Himeno is the director of the Advanced Center for Computing and Communication, whose office is a short train ride north of Tokyo in Saitama Prefecture. On the building’s first floor he has set up a theater and projector hooked up to one of his computers. Like a computer game, a digital pitcher graphically dishes out pitches that follow the trajectory dictated by Himeno’s models. The gyroball is shown to be dropping straight down upon crossing the plate, in contradiction to the average Internet rumor that has the pitch severely breaking across laterally like a curveball jacked up on steroids.

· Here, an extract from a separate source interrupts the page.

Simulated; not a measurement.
{"material": "Pm-3m PdCu₃(110) on R-3m KDyS₂(10-11)", "family": "metals on semiconductors and insulators", "design": {"substrate": "KDyS2", "film": "PdCu3", "fit": 1}, "method": "One abrupt interface between two stoichiometric slabs in vacuum, at 0 K, with the film strained to the substrate. Indices are on the axes of each space group's standard setting. Each crystal was relaxed beforehand in r²SCAN+rVV10 in VASP. The learned potential PET-MAD ranked its faces and endings, and with D3 chose the arrangement, and but for magnetic metals and some other magnets set the film's thinning and inner displacements and each slab's far face, which DFT holds as they are. r²SCAN+rVV10 in our DFT code (PAW, 480 eV, dipole correction) relaxed up to 6 Å on each side of the interface, and the same atoms of each slab alone, for up to three pairs of endings. The values are those of the pair with the highest work of separation less the cost of its two cuts, which is the potential's less what the bare slabs gain in DFT. Band edges are those of the unstrained bulk crystals in HSE06, plus any spin–orbit shift from r²SCAN in VASP, lined up by the atoms' potentials in each slab's middle, and followed to the interface along any field there.", "check_against_measurements": {"summary": "The barriers were compared with published measurements on 249 pairs, whatever face was measured and with a pair's two barriers related by its measured gap, and were 0.45 eV off for electrons and 0.53 for holes (root mean square), with the largest misses on wide gaps. Their differences between two substrates under one metal beat predicting none, though for electrons only narrowly without the gaps of over 5 eV, but those between two metals on one substrate didn't: they were 0.44 eV off against 0.38, though 70% of those measured at 0.2 eV or more had the right sign. The works were compared with those of 62 pairs, mostly from liquid drops on ceramics or glass and then raised by 28% (the median by which the solid metals' calculated surface energies exceed their liquids' measured surface tensions), and were 0.76 J/m² too high on average, most of all on nitrides, SiC and diamond, and their differences were worse than predicting none (1.04 against 0.54 J/m²). The dipole is unchecked. Where two metals' barriers were calculated to differ by 0.65 eV or more, the measured difference was typically a third of that, so a ranking of metals is the calculation's, and may not hold in real contacts. The 25 electron barriers that were calculated at 0.6 eV or less, with 1.5 eV or more for holes, were 0.5 eV too low on average. About a fifth of the library was added after this comparison: most of its magnets, ordered alloys and semimetals, every crystal of over 24 atoms, and those with Pr, Nd or a noble gas. Eleven electron barriers with those metals, seven of them Cr's, were then 0.77 eV off, or 0.43 without Cr on BN, which was 2.2 eV too low. Three more were stopped unfinished.", "properties": {"electron barrier": {"bar": "missed, with an error in a change of substrate of 0.63 eV, against a bar of 0.40 and 1.31 for predicting no change", "least_change_taken_as_resolved": "0.65 eV"}, "hole barrier": {"bar": "missed, with an error in a change of substrate of 0.80 eV, against a bar of 0.40 and 1.71 for predicting no change", "least_change_taken_as_resolved": "0.8 eV"}}, "failed": {"a barrier's change between two metals on one substrate": "an error of 0.44 eV, against a bar of 0.40 and 0.38 for predicting no change", "work of separation": "an error in a change of 1.04 J/m², against a bar of 0.45 and 0.54 for predicting no change"}}, "known_limit": "Against measurements of liquid metals on crystals with a gap, this method's works of separation did worse than predicting no change. They are those of ideal, clean faces, and can be many times the measured ones, above all on diamond, SiC and nitrides. Where our DFT code holds a lanthanide's 4f shell in the core, it uses pslibrary's PAW files with an added f projector. That projector was set by agreement with VASP, so a repeat in VASP isn't wholly independent.", "warnings": ["The 4f electrons of Dy are held in the core, as for a trivalent atom, by pslibrary's PAW files with an added f projector that was set by agreement with VASP.", "Nothing tests how far the two crystals would react in time, or whether this interface could be grown. Other faces, endings or oxygen contents can give very different values."], "caution": "Some of these results are doubtful; see the notes after them.", "substrate": {"formula": "KDyS2", "space_group": "R-3m", "lattice_lengths_A": [4.018, 4.018, 21.822], "face": "(10-11)", "cells_in_the_ending": 2, "outer_planes_before_relaxing": "K, S₂ at 0.8 Å, Dy₂ at 1.7 Å, S₂ at 2.6 Å", "on_the_relaxed_bare_face": "each element's outermost atom lies at a depth of 0.0 Å for K, 0.9 Å for S and 2.0 Å for Dy", "hse06_gap_eV": 3.16, "r2scan_rvv10_gap_without_spin_orbit_coupling_eV": 2.63, "spin_orbit_coupling_included": true, "bare_ionisation_energy_eV": 5.05, "bare_electron_affinity_eV": 1.89}, "film": {"formula": "PdCu3", "space_group": "Pm-3m", "lattice_lengths_A": [3.665, 3.665, 3.665], "face": "(110)", "cells_in_the_ending": 1, "outer_planes_before_relaxing": "PdCu, Cu₂ at 1.3 Å, PdCu at 2.6 Å", "on_the_relaxed_bare_face": "each element's outermost atom lies at a depth of 0.0 Å for Pd and 0.0 Å for Cu", "note": "The lattice lengths are the unstrained crystal's, and the bare levels the strained film's.", "bare_work_function_eV": 4.49}, "fit": "6 cells of PdCu₃(110) on 4 of KDyS₂(10-11), with [001] along [01-1-1], in 118.4 Å² and 216 atoms; the film is strained by +4.5% and −0.6% in the plane and −1.3% along its normal", "values": {"electron_barrier_eV": 1.1, "hole_barrier_eV": 2.06, "work_of_separation_J_per_m2": 1.06, "shortest_distance_across_A": 2.17, "interface_dipole_eV": 1.51}, "standard_errors": {}, "definitions": {"electron_barrier_eV": "The substrate's conduction edge less the Fermi level.", "hole_barrier_eV": "The Fermi level less the substrate's valence edge.", "work_of_separation_J_per_m2": "The energy to part the interface into two relaxed slabs, with the film still strained.", "shortest_distance_across_A": "The shortest distance between an atom of the substrate and one of the film.", "interface_dipole_eV": "How far joining raises the film's levels against the substrate's, from where a common vacuum level puts them."}, "search": ["the learned potential PET-MAD, with D3's dispersion, relaxed 32 placings of 2 pairs of endings, and has a work of separation of 1.15 J/m² for this one", "KDyS₂(10-11) is made neutral by a partly filled outer plane, and ends, before relaxing and in 2 cells of its face, in K, S₂ at 0.8 Å, Dy₂ at 1.7 Å, S₂ at 2.6 Å", "PdCu₃ ends, before relaxing and in one cell of its face, in PdCu, Cu₂ at 1.3 Å, PdCu at 2.6 Å", "the potential has no spin, and was given Y in place of Dy"], "other_endings": ["in the same DFT with PdCu₃ ending in Cu₂, PdCu at 1.3 Å, Cu₂ at 2.6 Å, which ranks 0.24 J/m² behind: electron barrier 0.92 eV, hole barrier 2.24 eV, dipole +1.91 eV and work of separation 0.82 J/m², with a bare work function of 4.72 eV for PdCu₃ and Cu–S nearest across (its joined cell's furthest atom, of K, moved 1.18 Å)"], "bonding": "shortest distance across 2.17 Å (Cu–S, the film's atom first); contacts within 1.17 times their covalent radii and 0.7 Å of both atoms' shortest: Cu–S 2.5 per nm² at 2.17–2.28 Å, Pd–S 3.4 per nm² at 2.44–2.50 Å, Pd–K 1.7 per nm² at 2.93–3.10 Å, Cu–K 4.2 per nm² at 2.97–3.12 Å, Pd–Dy 3.4 per nm² at 3.04–3.46 Å, Cu–Dy 1.7 per nm² at 3.10–3.37 Å", "structure": {"cell_A": [[-2.009, 7.366, 0.0], [-14.064, -7.366, 0.0], [0.0, 0.0, 46.08]], "symbols": "K S S Dy Dy S S K K S S Dy Dy S S K K S S Dy Dy S S K K S S Dy Dy S S K K S S Dy Dy S S K K S S Dy Dy S S K K S S Dy Dy S S K K S S Dy Dy S S K K S S Dy Dy S S K K S S Dy Dy S S K K S S Dy Dy S S K K S S Dy Dy S S K Cu Cu Pd Cu Cu Cu Pd Cu Cu Cu Pd Cu Cu Cu Pd Cu Cu Cu Pd Cu Cu Cu Pd Cu Cu Cu Pd Cu Cu Cu Pd Cu Cu Cu Pd Cu Cu Cu Pd Cu Cu Cu Pd Cu Cu Cu Pd Cu Cu Cu Pd Cu Cu Cu Pd Cu Cu Cu Pd Cu Cu Cu Pd Cu Cu Cu Pd Cu Cu Cu Pd Cu Cu Cu Pd Cu Cu Cu Pd Cu Cu Cu Pd Cu Cu Cu Pd Cu Cu Cu Pd Cu Cu Cu Pd Cu Cu Cu Pd Cu Cu Cu Pd Cu Cu Cu Pd Cu Cu Cu Pd Cu Cu Cu Pd Cu Cu Cu Pd Cu", "substrate_atoms": 96, "positions_from_the_learned_potential_A": [[-6.05, 4.33, 6.58], [-2.04, -0.92, 7.46], [-5.99, -0.85, 7.42], [-8.05, 0.42, 8.49], [-4.0, 0.5, 8.54], [-6.05, 2.29, 9.21], [-1.99, 2.23, 9.28], [-3.98, 4.55, 9.99], [-6.07, -2.8, 9.97], [-2.0, 6.88, 10.98], [-4.03, -0.49, 10.99], [-6.03, 1.24, 11.81], [-2.01, 1.22, 11.82], [-4.02, 2.86, 12.73], [-8.04, 2.86, 12.73], [-2.01, 5.17, 13.54], [-6.03, 5.17, 13.54], [-6.03, 0.12, 14.34], [-2.01, 0.12, 14.34], [-4.02, 1.76, 15.26], [-8.04, 1.76, 15.26], [-2.01, 3.41, 16.17], [-6.03, 3.41, 16.17], [-6.03, -1.64, 16.98], [-4.02, 5.72, 16.98], [-4.02, 0.67, 17.78], [-8.04, 0.67, 17.78], [-2.01, 2.31, 18.69], [-6.03, 2.31, 18.69], [-8.04, 3.96, 19.61], [-4.02, 3.96, 19.61], [-4.02, -1.1, 20.41], [-2.01, 6.27, 20.41], [-2.01, 1.21, 21.22], [-6.03, 1.21, 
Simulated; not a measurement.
{"formula": "Cu2ZnGeTeS3", "space_group": "Cm", "property": "Raman spectrum", "method": {"name": "harmonic modes at Γ, from force constants, Born charges and Raman tensors by perturbation theory in r²SCAN, with Placzek's formula for a powder's areas at 532 nm and 300 K, off resonance", "program": "The DFT code, with our own scripts for the modes, their symmetries and their areas", "known_error": "In our tests on 40 insulators, half of 110 measured Raman lines were met within 1.4%, and nine in ten within 7%."}, "notes": ["Strongest means of largest area. Widths aren't calculated, and a narrow line may stand taller.", "Only a few kinds of bond are examined in naming a mode's motion, so it may also stretch others.", "Copper's filled 3d levels lie too high in r²SCAN, which often makes the gap far too narrow, so the electrons' response may be several times too large.", "Stability away from Γ wasn't calculated.", "The values leave out spin–orbit coupling.", "The remaining notes are on the crystal's structure and ground state.", "r²SCAN puts Cu's and Ag's filled d levels too high, so such a compound's gap is typically 0.6 to 1.1 eV too narrow, and can close."], "caution": "Some of these results are doubtful; see the notes after them.", "values": {"lines_allowed_by_symmetry": 21, "strongest_line_cm-1": null, "strongest_line_percent_of_area": null, "strongest_line_efficiency_1e-9_per_cm_per_sr": null, "total_efficiency_1e-9_per_cm_per_sr": null, "lines": [{"frequency_cm-1": 72, "symmetry": "A″", "area_percent_of_strongest": null, "kinetic_energy_and_motion": "Zn 34%, Cu 25%, Te 16%"}, {"frequency_cm-1": 73, "symmetry": "A′", "area_percent_of_strongest": null, "kinetic_energy_and_motion": "Cu 49%, Te 20%, Zn 18%"}, {"frequency_cm-1": 85, "symmetry": "A″", "area_percent_of_strongest": null, "kinetic_energy_and_motion": "Cu 84%"}, {"frequency_cm-1": 95, "symmetry": "A′", "area_percent_of_strongest": null, "kinetic_energy_and_motion": "Cu 48%, Te 25%"}, {"frequency_cm-1": 103, "symmetry": "A′", "area_percent_of_strongest": null, "kinetic_energy_and_motion": "Zn 44%, Ge 29%"}, {"frequency_cm-1": 109, "symmetry": "A″", "area_percent_of_strongest": null, "kinetic_energy_and_motion": "Cu 70%"}, {"frequency_cm-1": 145, "symmetry": "A′", "area_percent_of_strongest": null, "kinetic_energy_and_motion": "Cu 71%, Te 19%"}, {"frequency_cm-1": 163, "symmetry": "A″", "area_percent_of_strongest": null, "kinetic_energy_and_motion": "Cu 36%, Zn 32%, Ge 21%"}, {"frequency_cm-1": 171, "symmetry": "A″", "area_percent_of_strongest": null, "kinetic_energy_and_motion": "Te 48%, Cu 41%"}, {"frequency_cm-1": 171, "symmetry": "A′", "area_percent_of_strongest": null, "kinetic_energy_and_motion": "Cu 38%, Zn 31%, Ge 19%"}, {"frequency_cm-1": 185, "symmetry": "A′", "area_percent_of_strongest": null, "kinetic_energy_and_motion": "Te 42%, Zn 38%"}, {"frequency_cm-1": 228, "symmetry": "A′", "area_percent_of_strongest": null, "kinetic_energy_and_motion": "Ge 48%, Te 32%, S 16%"}, {"frequency_cm-1": 254, "symmetry": "A′", "area_percent_of_strongest": null, "kinetic_energy_and_motion": "S 76%, Cu 20%; stretches Cu–S"}, {"frequency_cm-1": 255, "symmetry": "A″", "area_percent_of_strongest": null, "kinetic_energy_and_motion": "S 85%; stretches Cu–S"}, {"frequency_cm-1": 269, "symmetry": "A″", "area_percent_of_strongest": null, "kinetic_energy_and_motion": "S 89%; stretches Cu–S"}, {"frequency_cm-1": 288, "symmetry": "A′", "area_percent_of_strongest": null, "kinetic_energy_and_motion": "S 91%"}, {"frequency_cm-1": 299, "symmetry": "A′", "area_percent_of_strongest": null, "kinetic_energy_and_motion": "S 80%"}, {"frequency_cm-1": 299, "symmetry": "A″", "area_percent_of_strongest": null, "kinetic_energy_and_motion": "S 91%; stretches Cu–S"}, {"frequency_cm-1": 319, "symmetry": "A′", "area_percent_of_strongest": null, "kinetic_energy_and_motion": "S 82%, Ge 17%; stretches Ge–S"}, {"frequency_cm-1": 322, "symmetry": "A″", "area_percent_of_strongest": null, "kinetic_energy_and_motion": "S 75%, Ge 25%; stretches Ge–S"}, {"frequency_cm-1": 351, "symmetry": "A′", "area_percent_of_strongest": null, "kinetic_energy_and_motion": "S 73%, Ge 27%; stretches Ge–S"}], "optical_modes_by_where_symmetry_allows_them": {"Raman and infrared": "12A′ + 9A″"}, "mean_electronic_permittivity": 9.7}, "structure": {"cell": {"a": 7.785, "b": 7.657, "c": 6.694, "beta": 124.89}, "sites": [["Cu", "4b", 0, 0.2198, 0], ["Zn", "2a", 0.4911, 0, 0.457], ["Ge", "2a", 0.9678, 0, 0.4671], ["Te", "2a", 0.3682, 0, 0.7469], ["S", "2a", 0.8589, 0, 0.7168], ["S", "4b", 0.3564, 0.2598, 0.2177]], "relaxed_in": "r²SCAN", "starting_structure": "a calculated one from the Open Quantum Materials Database"}, "ground_state": {"method": "r²SCAN", "program": "dft", "energy_above_hull_meV_per_atom": 52, "magnetic_order": "none"}, "notes_on_the_results": {"notes": ["In r²SCAN the least direct gap is only 0.44 eV, under our limit of 0.7 eV, below which a response of third order depends strongly on the gap, and may not be converged. So the lines' areas are unsettled, and nothing that rests on them counts as a value.", "By the unsettled areas, the line of largest area, at 319 cm⁻¹ and of symmetry A′, has an efficiency of 27794 × 10⁻⁹ per cm and steradian, and 28% of the area of all the transverse lines. Together, they have 98113 × 10⁻⁹ per cm and steradian.", "The line at 228 cm⁻¹ is 84% as strong as the strongest, so a small error could make them change places.", "In the vibration at 319 cm⁻¹, with the largest move of an atom taken as 0.1 Å, the first-order changes of length include +0.09 to +0.12 Å for Ge–S (2.27 to 2.30 Å long, and changing most at 2.30), −0.04 Å for Cu–S (2.29 to 2.30 Å long), −0.02 Å for Zn–S (2.35 to 2.39 Å long) and −0.05 Å for Ge–Te (2.56 Å long).", "For the three strongest lines by the unsettled areas, the sites with at least 15% of the kinetic energy are: S2 (62%), S1 (21%) and Ge (17%) in the A′ line at 319 cm⁻¹; Ge (48%) and Te (32%) in the A′ line at 228 cm⁻¹; S1 (76%) in the A′ line at 299 cm⁻¹. An element's sites are numbered in the structure's order.", "With a least direct gap of only 0.44 eV in r²SCAN, the Raman strengths are rough, and in our test a gap of 1.2 eV gave ZnO the wrong strongest line. They grow fast as a gap narrows, so any error in the gap shows in them, and a laser of 2.33 eV that is near the real gap, or above it, gives other strengths, by resonance.", "Polar modes are given at their transverse frequencies, with only the Raman area that is scattered within about 15 cm⁻¹ of those. Their longitudinal and oblique waves scatter at other frequencies, up to 364 cm⁻¹, and are left out of the lines, the total and the shares."]}, "run_times": {"this_property": ["r²SCAN DFPT Γ-point phonons, permittivity and Born charges with their ground state (8 atoms, 245 k-points, further k-points of its own for the field's response): 3.0 min on 16 vCPUs (AMD EPYC).", "r²SCAN DFPT Raman tensors and χ⁽²⁾ with their ground state (8 atoms, 100 k-points, 384-point k-mesh for the density and further k-points of its own for the field's response): 25 min on 16 vCPUs (AMD EPYC).", "Together these used 7.6 vCPU-hours."]}}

Himeno said that since the gyroball’s rotation is perpendicular to its direction of travel (not the case for the curveball, for example), gravity sends it falling. Himeno routinely gives presentations where he claims that Matsuzaka’s slider, which sinks dramatically, is really a gyroball delivered with the middle and fore fingers positioned across two seams of the baseball. “It’s simply physics,” he explained of the pitch’s behavior.
It may also all be for naught. In interviews Matsuzaka shows a general lack of knowledge of the pitch. Rather than gamesmanship, it is more likely he doesn’t know what everyone is talking about.
Tezuka says that Matsuzaka’s connection to the pitch is rooted in the 50-minute program “18-Year-Old Daisuke Matsuzaka: The Super Rookie’s Spirit and Technique” that aired on Japanese public broadcaster NHK during Matsuzaka’s rookie campaign in 1999. The special, which featured Tezuka discussing Matsuzaka’s release, showed bits of the hurler’s daily life and broke down his pitches, whereby the narrator claimed during a blurry slow-motion sequence that one sinking pitch had a gyro rotation. Over the course of the next year, Japanese Internet chat rooms like “Ni-Channeru” (Channel 2) posted links to photos from that program. Thus Matsuzaka’s gyroball was born.
Tezuka, however, maintains that he told NHK that true gyroballers only throw sidearm, something Matsuzaka does not do. Dropping down sidearm, like Yankees’ southpaw reliever Mike Myers, allows the ball to remain balanced in the fingers, Tezuka said recently from his cramped office just off a major expressway in Tokyo. “It’s too difficult to throw the gyro overhand,” he said. “But no matter what I said NHK wouldn’t listen.”
Himeno, who did not appear on the program but provided his research to the producers, said that he was the one who told NHK that Matsuzaka’s pitches achieve the gyro spin.
To summarize: one book, two theories, and a lot of confusion.
But given that Matsuzaka has never met Himeno nor Tezuka and videos of Matsuzaka allegedly throwing the gyroball on such Internet sites as YouTube show him clearly gripping the ball across four seams, as one might to throw a slider, it is safe to say that…
“It’s a sinking slider,” Tezuka said.
Derek Jeter, just to be safe, keep your eye on the ball.